Multilingual Natural Language Processing for Applications in the Financial Domain

Abstract

Financial data is vital for every company and is constantly generated worldwide in high volumes and different varieties. Financial text occurs in multiple languages when analyzing stock market information, processing tax and accounting data, or processing invoices, transactions, and other financial tasks. Financial natural language processing is an emerging area of natural language processing (NLP), which is getting more and more important in the financial domain as it needs automatic systems that accurately process domain-specific data in multiple languages.

This thesis presents research that investigates multilingual NLP for applications in the financial domain. First, learning systems are devised to automate the accounting task of mapping transactions to accounts. Accounting firms need a system that autonomously learns to handle these transactions accurately, even from limited training data.
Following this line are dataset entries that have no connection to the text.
DFT results

Compound & Symmetry & System & Theory & Remark & Result & experiment \\
\hline
tetragonal Ba$_2$BrInO$_3$ & P4/nmm, no. 129 & - & DD-RSH-CAM & - & calculated widest gap in the density of states around E$_F$ 4.584 eV; calculated E$_{gap}$ (HOMO-LUMO) 4.584 eV & - \\
MgO8Cl2 & P21/c & - & DSH & - & calculated widest gap in the density of states around E$_F$ 11.38 eV; calculated E$_{gap}$ (HOMO-LUMO) 11.38 eV & - \\
mullite-type Bi$_2$Fe$_4$O$_9$ & - & fluorine-for-oxygen substitution (site 3 of 4), site fraction 1/18 & DFT-r2SCAN & not the ground state & calculated widest gap in the density of states around E$_F$ 0.716 eV; calculated E$_{gap}$ (HOMO-LUMO) 0.000 eV & undoped Bi2Fe4O9 (Pbam): band gap 2.1 eV (approximate value) \\
scheelite LuO$_4$V & - & strontium-for-vanadium substitution, site fraction 1/8 & BEEF-vdW & - & calculated widest gap in the density of states around E$_F$ 1.701 eV; calculated E$_{gap}$ (HOMO-LUMO) 0.028 eV & undoped LuO4V (I41/amd): band gap 3.8 eV (single crystal) \\
monoclinic FeO$_3$Rb$_3$ & C2/m, no. 12 & - & vdW-DF-cx & - & calculated widest gap in the density of states around E$_F$ 1.206 eV; calculated E$_{gap}$ (HOMO-LUMO) 1.206 eV & - \\
trigonal As$_6$BiK$_3$Se$_{12}$ & P$\bar{3}$, no. 147 & neutral antisite selenium on the arsenic sublattice, 44-atom supercell & DFT (LDA) & - & calculated widest gap in the density of states around E$_F$ 0.598 eV; calculated E$_{gap}$ (HOMO-LUMO) 0.000 eV & - \\
rhombohedral La$_2$O$_6$PbTi & R3, no. 146 & - & HISS & - & calculated widest gap in the density of states around E$_F$ 4.066 eV; calculated E$_{gap}$ (HOMO-LUMO) 4.066 eV & - \\
monoclinic Cu$_3$GaIn$_2$Se$_6$ & C2, no. 5 & - & HSE12s & - & calculated widest gap in the density of states around E$_F$ 1.200 eV; calculated E$_{gap}$ (HOMO-LUMO) 1.200 eV & - \\
rhombohedral ordered Cd$_{0.5}$Zn$_{0.5}$Se & R3m, no. 160 & - & r2SCANh & - & calculated widest gap in the density of states around E$_F$ 1.740 eV; calculated E$_{gap}$ (HOMO-LUMO) 1.740 eV & Cd0.5Zn0.5Se (alloy, F-43m): band gap 2.1 eV (experimental value quoted from Adachi's 2009 compilation) \\
orthorhombic Ag$_3$PS$_4$ & Pmn2$_1$, no. 31 & niobium-for-silver substitution (site 1 of 2), site fraction 1/12 & DFT-PBEsol & - & calculated widest gap in the density of states around E$_F$ 0.555 eV; calculated E$_{gap}$ (HOMO-LUMO) 0.555 eV & undoped Ag3PS4 (Pmn21): band gap 2.43 eV (powder, diffuse reflectance) \\
tetragonal ordered Sn$_{0.125}$Ge$_{0.875}$ & P$\bar{4}$m2, no. 115 & neutral antisite tin on the germanium sublattice (site 1 of 4), 32-atom supercell & CAM-B3LYP & - & calculated widest gap in the density of states around E$_F$ 2.376 eV; calculated E$_{gap}$ (HOMO-LUMO) 2.376 eV & Sn0.125Ge0.875 (alloy, Fd-3m): band gap 0.49 eV (film, 4 K, photoluminescence peak) \\
rhombohedral Bi$_2$GeTe$_4$ & R$\bar{3}$m, no. 166 & beryllium-for-bismuth substitution, site fraction 1/8 & DFT-HSE06 & - & calculated widest gap in the density of states around E$_F$ 1.015 eV; calculated E$_{gap}$ (HOMO-LUMO) 0.000 eV & undoped Bi2GeTe4 (R-3m): band gap 0.18 eV \\
Hg2OCl & C2/c & - & HISS & - & calculated widest gap in the density of states around E$_F$ 3.290 eV; calculated E$_{gap}$ (HOMO-LUMO) 3.290 eV & - \\
AcCd2BiO6 & R3 & Ag substituting for Cd (site 2 of 2), 1 in 6 & RS-DDH & - & calculated widest gap in the density of states around E$_F$ 1.873 eV; calculated E$_{gap}$ (HOMO-LUMO) 1.461 eV; net μ$_{spin}$ per cell 1 μ_B; maximum local spin moment 0.438 μ_B & - \\
palmierite-type O$_8$Sr$_3$V$_2$ & - & nickel-for-vanadium substitution, site fraction 1/4 & r2SCAN+rVV10 & - & calculated widest gap in the density of states around E$_F$ 1.143 eV & undoped O8Sr3V2 (rhombohedral, R-3m): optical gap 3.85 eV (fundamental absorption boundary, optical absorption) \\
monoclinic S$_3$Ti & P2$_1$/m, no. 11 & chromium-for-sulfur substitution (site 3 of 3), site fraction 1/24 & DD-r2SCANH & - & calculated widest gap in the density of states around E$_F$ 0.878 eV; calculated E$_{gap}$ (HOMO-LUMO) 0.878 eV; net μ$_{spin}$ per cell 4 μ_B; maximum local spin moment 3.193 μ_B & undoped S3Ti (P21/m): optical gap 1.0 eV (rounded literature value) \\
rhombohedral As$_2$Au$_3$K$_3$ & R$\bar{3}$m, no. 166 & neutral arsenic vacancy defect, 32-atom supercell & DFT-PBEsol & - & calculated widest gap in the density of states around E$_F$ 0.788 eV; calculated E$_{gap}$ (HOMO-LUMO) 0.000 eV & - \\
monoclinic O$_5$VY$_2$ & C2/c, no. 15 & - & GW (G0W0 from r2SCAN) & doubtful & calculated widest gap in the density of states around E$_F$ 3.092 eV & - \\
monoclinic Ag$_2$GeRb$_2$S$_4$ & C2/c, no. 15 & selenium-for-sulfur substitution (site 2 of 2), site fraction 1/16 & HSE12 & - & calculated widest gap in the density of states around E$_F$ 3.372 eV; calculated E$_{gap}$ (HOMO-LUMO) 3.372 eV & - \\
rhombohedral BaBiO3 & R-3 & - & DFT-r2SCAN & - & calculated widest gap in the density of states around E$_F$ 0.373 eV; calculated E$_{gap}$ (HOMO-LUMO) 0.373 eV & - \\
wurtzite-derived N$_2$SiZn & - & - & DFT-HSE06 & - & calculated widest gap in the density of states around E$_F$ 4.893 eV; calculated E$_{gap}$ (HOMO-LUMO) 4.893 eV & - \\
triclinic Na$_4$NiO$_6$Te & P$\bar{1}$, no. 2 & neutral sodium vacancy defect (site 1 of 5), 48-atom supercell & DFT-PBEsol & - & calculated widest gap in the density of states around E$_F$ 0.895 eV; calculated E$_{gap}$ (HOMO-LUMO) 0.022 eV & - \\
orthorhombic AlAs$_2$Ga$_3$P$_2$ & Fmm2, no. 42 & silicon-for-phosphorus substitution, site fraction 1/8 & DFT-HSE06 & - & calculated widest gap in the density of states around E$_F$ 1.525 eV; calculated E$_{gap}$ (HOMO-LUMO) 0.000 eV & - \\
orthorhombic O$_3$VY & - & selenium-for-oxygen substitution (5-fold site), site fraction 1/24 & DFT-r2SCAN & - & calculated widest gap in the density of states around E$_F$ 0.394 eV; calculated E$_{gap}$ (HOMO-LUMO) 0.394 eV & undoped O3VY (perovskite, Pnma): band gap 1.7 eV (single crystal, RIXS at O K edge) \\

Ba2SnRuO6 in Fm-3m; GGA-PBE (remark: doubtful); spin polarization near the Fermi level -87.42 %
cubic Cs₂NaCoF₆ in #225, -1.5% uniaxial strain along [111], other dimensions held; GGA-PBEsol; spin polarization near the Fermi level -100 %; largest local spin magnetic moment μ_spin 3.085 Bohr magnetons; elastic strain energy 1.090 meV atom⁻¹; σ (uniaxial, tension positive) -1.160 GPa
tetragonal CeTi₂Ga₂Sb in #99, at 0.5 GPa; GGA-PBE; spin polarization near the Fermi level 44.98 %; largest local spin magnetic moment μ_spin 0.720 Bohr magnetons
Sr2FeNbO6 in P4/mmm; GGA-PBE (remark: doubtful); spin polarization near the Fermi level -40.90 %
L12 Ni₃Pd; WC; spin polarization near the Fermi level -80.94 %; G_Hill 95.14 GPa; isotropic Young's modulus in the Voigt–Reuss–Hill (VRH) scheme 250.8 GPa; elastic modulus C11 306.3 GPa; elastic modulus C12 191.4 GPa; elastic modulus C44 133.4 GPa
AuBe5-type HfNi₅; SCAN (remark: doubtful); spin polarization near the Fermi level -47.05 %; largest local spin magnetic moment μ_spin 0.856 Bohr magnetons
MnRu3B2C2 in P-6m2; GGA-PBEsol (remark: doubtful); spin polarization near the Fermi level -30.41 %; largest local spin magnetic moment μ_spin 1.136 Bohr magnetons
tetragonal Sr₂IrNiO₆ in #87, at 4 GPa; GGA-PBE (remark: doubtful); spin polarization near the Fermi level 22.18 %
Mn2NH in R-3m, on the lattice of Mn2NF; GGA-PBE (remark: doubtful); spin polarization near the Fermi level 7.52 %
Ca2TiVO6 in P4/mmm; GGA-PBE; spin polarization near the Fermi level 44.30 %
orthorhombic Fe₄Co in #69, +2% uniaxial strain along [010]; GGA-PBE; spin polarization near the Fermi level -1.29 %; largest local spin magnetic moment μ_spin 2.522 Bohr magnetons; elastic strain energy 2.999 meV atom⁻¹; σ (uniaxial, tension positive) 4.303 GPa
cubic Mo₃Co in #223; GGA-PBEsol; spin polarization near the Fermi level -23.11 %; largest local spin magnetic moment μ_spin 1.042 Bohr magnetons
RuCo6Ni in Pm; GGA-PBEsol; spin polarization near the Fermi level -36.97 %; largest local spin magnetic moment μ_spin 1.660 Bohr magnetons
cubic MnFePd₆ in #225; GGA-PBEsol (remark: doubtful); spin polarization near the Fermi level -17.85 %
orthorhombic FeNiB₂ in #38, +2.4% uniaxial strain along [010]; LDA (remark: doubtful); spin polarization near the Fermi level -19.79 %
Ti4Co5Ni in P4/mmm; GGA-PBE; spin polarization near the Fermi level -9.59 %
rhombohedral Mg₂LaNi₉ in #166, -0.5% biaxial strain in the (0001) plane; optB88-vdW (remark: doubtful); spin polarization near the Fermi level -14.98 %
VWSe₄, free-standing 2D crystal; GGA-PBE (remark: doubtful); spin polarization near the Fermi level -16.00 %; largest local spin magnetic moment μ_spin 0.288 Bohr magnetons
VSnSe4, sheet, +1% uniaxial strain in its plane, at right angles to a shortest lattice vector; r²SCAN (remark: doubtful); spin polarization near the Fermi level 64.24 %; largest local spin magnetic moment μ_spin 1.246 Bohr magnetons
tetragonal LiLaRu₂O₆ in #123, at 5 GPa; GGA-PBE (remark: doubtful); spin polarization near the Fermi level 10.54 %; largest local spin magnetic moment μ_spin 0.326 Bohr magnetons
trigonal PdNi₂ in #164, +1% uniaxial strain along [0001]; GGA-PBEsol (remark: doubtful); spin polarization near the Fermi level -76.55 %
trigonal CdCuO₂ in #156, +0.8% uniaxial strain along [0001]; GGA-PBEsol; spin polarization near the Fermi level -30.24 %; elastic strain energy 0.316 meV atom⁻¹; σ (uniaxial, tension positive) 0.814 GPa
trigonal Mn₃Co₆Ga₂Sn in #164, -3.6% uniaxial strain along [0001]; GGA-PBE (remark: doubtful: the average over energy may be far from the value at the Fermi level itself, and can even change the other way); spin polarization near the Fermi level 64.54 %
Sr2TiRuO6 in P4/mmm; GGA-PBEsol (remark: doubtful); spin polarization near the Fermi level 21.76 %; largest local spin magnetic moment μ_spin 0.462 Bohr magnetons
Lu2FeCoC2 in Pmmm; r²SCAN; spin polarization near the Fermi level -7.13 %; largest local spin magnetic moment μ_spin 1.503 Bohr magnetons
hexagonal Ti₃Co₃Ge₂Si in #189, +1% biaxial strain in the (0001) plane; GGA-PBE; spin polarization near the Fermi level 11.77 %; largest local spin magnetic moment μ_spin 0.308 Bohr magnetons; elastic strain energy 1.135 meV atom⁻¹; avg. in-plane stress (+ = tension) 1.696 GPa
Li4TaIr3O8 in R-3m; GGA-PBEsol; spin polarization near the Fermi level 43.96 %
hexagonal IrRh₂Co₉ in #189, +0.75% biaxial strain in the (0001) plane; LDA; spin polarization near the Fermi level -19.17 %; largest local spin magnetic moment μ_spin 1.697 Bohr magnetons
cubic Co₃Te₄ in #227; GGA-PBE (remark: doubtful); spin polarization near the Fermi level -11.84 %; largest local spin magnetic moment μ_spin 0.343 Bohr magnetons
full-Heusler TiCo₂Sn; LAK (remark: doubtful: the average over energy may be far from the value at the Fermi level itself, and can even change the other way); spin polarization near the Fermi level 97.36 %
cubic VMn₂Al in #221; GGA-PBE (remark: doubtful: the average over energy may be far from the value at the Fermi level itself, and can even change the other way); spin polarization near the Fermi level -71.05 %
Ba2VRuO6 in P4/mmm; GGA-PBEsol (remark: doubtful); spin polarization near the Fermi level 7.67 %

First-principles data

bromellite (beryllium oxide), substitutional Ru impurity at the Be site | r2SCAN with HSE06 band edges (remark: less sure for a partly filled d or f shell; an unsure finite-size correction; the host's gap may be too narrow) | (2+/+) defect level above the top of the valence band 2.60 eV | (2+/+) defect level below the bottom of the conduction band 6.96 eV | (2-/3-) defect level above the top of the valence band 8.15 eV | (2-/3-) defect level below the bottom of the conduction band 1.42 eV | (3-/4-) defect level above the top of the valence band 8.84 eV | (3-/4-) defect level below the bottom of the conduction band 0.73 eV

Ideally, there would be a system that learns to classify transactions across companies and corporate sectors, and that is able to generalize to new companies for which little or even no historical data exist – and this thesis demonstrates that this is indeed possible.

The second line of research advances multilingual NLP in the financial domain by extending domain-adaptive pretraining to a multilingual scenario, focusing on adapting a single model to multiple languages within a specific domain. Several domain-specific resources for model evaluation are proposed, including a financial benchmark covering multiple languages for evaluating multilingual financial language models.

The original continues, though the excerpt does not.